Problem to solve
From the data below, set down exactly the lines between the one holding "At the HSE06 level, La2MgO4" and the one holding "According to HSE06+D3, Cs8PbSn3Te12", inclusive, and no others.

*** Data supplied Section Begins ***

According to HSE06+D3, Y2Cd2(OH)6Cl3F (P21/m, No. 11) has a volume of 12.5 Å3/atom.
According to r2SCAN, BaCaZr2O6 (Pmn21, No. 31) has a volume of 13.9 Å3/atom.
According to r2SCAN+rVV10, AgHf2Te4 (Pm, No. 6) has a volume of 30.0 Å3/atom.
At the r2SCAN level, Mg4CdTe5 (I-4, No. 82) shows a volume of 34.0 Å3/atom.
At the PBEsol level, Hf2Zr2Hg2C3 (P-3m1, No. 164) shows a volume of 15.5 Å3/atom.
At the r2SCAN+rVV10 level, Y10O9(O2)6 (C2/m, No. 12) shows a volume of 12.8 Å3/atom.
At the r2SCAN+rVV10 level, Li2MgBr4 (Fmmm, No. 69) shows a volume of 22.9 Å3/atom.
At the r2SCAN level, Hf8Si8PS7 (P4mm) shows a volume of 16.6 Å3/atom.
At the HSE06 level, Mg2Si2AsP3 (C2, No. 5) shows a volume of 21.4 Å3/atom.
At the HSE06 level, Mg3TeO6 (Ia-3) shows a volume of 10.8 Å3/atom.
According to r2SCAN, BaAg2GeS4 (I-42m, No. 121) has a volume of 23.7 Å3/atom. Experiment gives BaAg2GeS4 (I-42m) a volume of 23.36 Å³/atom (diffraction).
At the r2SCAN+rVV10 level, Ba7Nb6O21 (R-3m) shows a volume of 14.1 Å3/atom.
According to r2SCAN+rVV10, CsZn5GaS7 (Pmn21, No. 31) has a volume of 21.7 Å3/atom.
According to r2SCAN, Sc2PtGe (P21/m, No. 11) has a volume of 19.1 Å3/atom.
At the r2SCAN level, IrPdGa2 (Fm-3m, No. 225) shows a volume of 14.2 Å3/atom.
At the HSE06 level, La2MgO4 (P4/nmm) shows a volume of 14.2 Å3/atom.
According to r2SCAN+rVV10, Ba3Sn2(BO3)3Br (C2221) has a volume of 16.4 Å3/atom.
At the r2SCAN level, BeAl2SiAs4 (I-42m, No. 121) shows a volume of 20.9 Å3/atom.
According to HSE06+D3, Cs8PbSn3Te12 (P2/m) has a volume of 40.1 Å3/atom.
At the r2SCAN+U level, Ba4Mn4VO3(PO4)(P2O7)3 (P1, No. 1) shows a volume of 13.4 Å3/atom.
At the PBEsol level, BaYGaTaN3 (P21/m) shows a volume of 17.4 Å3/atom.
According to r2SCAN, Li2SiTeS2 (Cmc21) has a volume of 22.8 Å3/atom.
According to r2SCAN+rVV10, GeS2 (I-43m, No. 217) has a volume of 29.0 Å3/atom. In experiments on GeS2 (I-42d), the volume is 22.88 Å³/atom (diffraction).
At the r2SCAN level, AlHf3N5 (P-31m, No. 162) shows a volume of 15.8 Å3/atom.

*** Data supplied Section Ends ***

Exercise response
At the HSE06 level, La2MgO4 (P4/nmm) shows a volume of 14.2 Å3/atom.
According to r2SCAN+rVV10, Ba3Sn2(BO3)3Br (C2221) has a volume of 16.4 Å3/atom.
At the r2SCAN level, BeAl2SiAs4 (I-42m, No. 121) shows a volume of 20.9 Å3/atom.
According to HSE06+D3, Cs8PbSn3Te12 (P2/m) has a volume of 40.1 Å3/atom.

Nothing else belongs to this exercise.